MSNBC: Saudi Arabia mulls sending troops to Iraq 'to protect their interests' there
Tuesday January 16, 2007
NBC News' Andrea Mitchell has reported on MSNBC that Saudi Arabia is mulling whether to send troops to Iraq, to "protect their interests" there.
According to Mitchell, Saudi Arabia is "deeply skeptical" that Iraq's government will be able to quell the unrest. Over a hundred Iraqi civilians died today, including at least 15 from a bombing at Baghdad University.
But a leading Saudi Arabia official warns that Saudi Arabia can not be expected to "solve Iraq's problems."

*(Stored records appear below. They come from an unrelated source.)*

DFT results

1. fluorine-on-oxygen substitutional defect in amorphous indium-gallium-zinc oxide (In:Ga:Zn molar ratio of 1:1:4), mean over sites, E_F = E_CBM, vs. ½F2 and ½O2: HSE06 (relaxed in HSE06) (remark: a learned potential made the glass; not checked against measurements; some of its traps are shallow in r2SCAN, and may ionise in a larger cell) energy of formation for charge state -1 0.66 eV
2. Ge in Fd-3m, In on Ge's site at the intrinsic stacking fault on (111), charge -1, relative to its site in the bulk: PBEsol on rescaled r²SCAN geometries (VASP) (remark: not checked against measurements) segregation energy in a hexagonally stacked layer 0.4 Å from the fault centre -0.023 eV, segregation energy in a hexagonally stacked layer 2.9 Å from the fault centre -0.020 eV
3. gaseous MnI3, name: manganese triiodide: B2GP-PLYP-D3(BJ)//ωB97X-D3(BJ) (remark: not checked against measurements; lacks the spin-orbit correction) IE_v 9.20 eV
4. freestanding HfO2 membrane with (101) faces and 8 cation layers, derived from the polar oIII polymorph (Pca2_1), polar axis along c, clean surfaces: r²SCAN+rVV10 (remark: not checked against measurements; includes the effect of the field from its faces' net charge; it may have no barrier to the lower form; only metastable) excess normal force per unit width per face along the 5.01 Å cell edge (positive in tension) -3.12 N/m, half the slab's total excess 2D stress perpendicular to the 5.01 Å lattice vector (tensile positive) 2.71 N/m, absolute in-plane excess shear stress per surface parallel to the 5.01 Å cell edge 0.11 N/m
5. interstitial C at the asymmetric 52.2° grain boundary (3 -4 0)/(2 -11 10) (Σ75) in CsCl-type RuAl, site ranked 2 of 125 from the most stable by a learned potential, 0.75 solute atoms per nm²: r2SCAN minimum C-Ru internuclear distance 1.95 angstrom, Bader-analysis charge state of the carbon solute (negative = electrons gained) -1.37 e, Voronoi cell volume of the C solute 8.2 Å³
6. the reaction cyclo[C(C(C)(CH3))CCHC(CH3)(O)CHCH]* → cyclo[C(C(C)(CH2))CCHC(CH3)(O)CHCH]* + H* on Ru(10-11): optB88-vdW//rev-vdW-DF2 (remark: the same calculation in rev-vdW-DF2 missed its lab check) barrier height from the adsorbed reactant to the transition state 0.72 eV
7. α-cristobalite-type SiO2(101) with 4.9 CH3/nm² attached to surface silicon atoms, surface O atom (bonded to 2 Si; 1.7 Å below the surface's top heavy atom; one of 4 alike): r²SCAN ΔSCF on r²SCAN+rVV10 geometries (remark: its lab check passed, but had no case like this) O 1s core ionization energy (vacuum-level reference, calibrated using one measured peak) 536.93 eV, O 1s BE shift from the substrate signal 0.11 eV, O 1s XPS shift due to initial-state effects, measured from the substrate's own peak -0.03 eV, core-hole screening contribution to the O 1s BE shift relative to the substrate signal 0.14 eV
8. PtAl in P2_13, cubic, free-standing 1.2 nm diameter [100] nanowire, wire stoichiometry Al19Pt19, 38 atoms in the 1D unit cell: PBEsol on rescaled r²SCAN geometries density of states at the Fermi level 0.417 states/(eV atom)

compound; symmetry; system; method; remark; result
Zn2SiO4 (zinc silicate); Pbam, no. 55; (010) slab, 4.7 Å slab; DFT (PBEsol); -; E_vac − E_VBM 5.18 eV
Mo4S4SeTe3; P3m1, no. 156; chlorine atom occupying a sulfur lattice site (Cl_S) (site 3 of 4), 25% Cl doping; MS2; -; electronic density of states near the Fermi level (within about 0.4 eV) 0.293 states/eV per atom
AuIn2(110) slab; Fm-3m, no. 225; 9.2 Å slab; DFT (PBE); doubtful; electronic density of states near the Fermi level (within about 0.2 eV) 0.389 states/eV per atom
CuPt-ordered GaAlAs2; R3m; (11-20) surface, 4.0 Å film; DFT (r2SCAN); -; E_vac − E_VBM 5.71 eV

r²SCAN+rVV10 gives MnGaAlTe₃Se in P3m1, no. 156 a density of 5.14 g/cm³, an energy above competing phases of 73 meV/atom, a cohesive energy of 3.46 eV/atom and a states at Fermi level of 0.07 per eV per atom. r2SCAN predicts that MoNiIrSi₂ in Pnma, no. 62 has a formation energy of -0.39 eV/atom. r2SCAN gives CaLa in R3̄m, no. 166 (spin-unpolarized) a formation energy of 0.09 eV/atom. r²SCAN+rVV10 gives the (001) surface of LaAsS in Pnma an ionization potential of 5.25 eV. r²SCAN+U predicts that Co₂GeO₅ in Pnma, no. 62 has a formation energy of -1.35 eV/atom. a learned potential predicts that LiFe₂Pd₃Al₆ in P3̄m1, no. 164 (pair: Fe Li) has a cost of the cheapest exchange of two atoms by a learned potential, in cells that it relaxed and DFT didn't of 0.02 eV and a height of the lowest other order in the smallest cells, or in any if it lies clearly below the crystal, by a learned potential, in cells that it relaxed and DFT didn't of -4 meV per atom. HSE06 predicts that Na₂Cd₂ZrO₅ in P1̄, no. 2 has a theoretical band gap of 3.30 eV. r2SCAN gives CoNi₆Ga in P4/mmm, no. 123 a largest atomic moment of 2.09 μB, a magnetisation of 0.71 T, a size of the spin polarisation at Fermi level of 62 % and a lead of parallel spins over the best other order of 9 meV per magnetic atom.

After the Iraqi invasion of Kuwait in 1990, then Secretary of Defense Dick Cheney paid several visits to Saudi Arabia to secure permission to launch attacks from its country with U.S. troops.
An article in The New York Times reports that Saudi Arabia has backed President Bush's escalation plan.
"Saudi Arabia endorsed the goals of President Bush’s new strategy for Iraq today," Thom Shanker writes. "But in carefully worded comments, the Saudi foreign minister indicated deep concern about whether the Shiite-led government in Baghdad can halt sectarian violence and protect Sunni interests."
Excerpts from Times article:
“We agree fully with the goals set by the new strategy, which in our view are the goals that — if implemented — would solve the problems that face Iraq,” said Prince Saud al-Faisal, the foreign minister.
During a joint news conference here with Secretary of State Condoleezza Rice, the prince said he could not comment on specifics of the plan, which Bush administration officials acknowledge is built around support for the current Iraqi government of Nuri al-Maliki, a Shiite political leader.
Saudi Arabia is a predominantly Sunni state. Ms. Rice met late on Monday with King Abdullah and other officials at a hunting lodge in the desert outside the capital, after arriving from Egypt.
Although Prince Saud’s endorsement of Mr. Bush’s new Iraq plan was lukewarm at best, the prince declined to be drawn into a discussion of potential Saudi actions in the event that Iraq slides into full-blown sectarian civil war.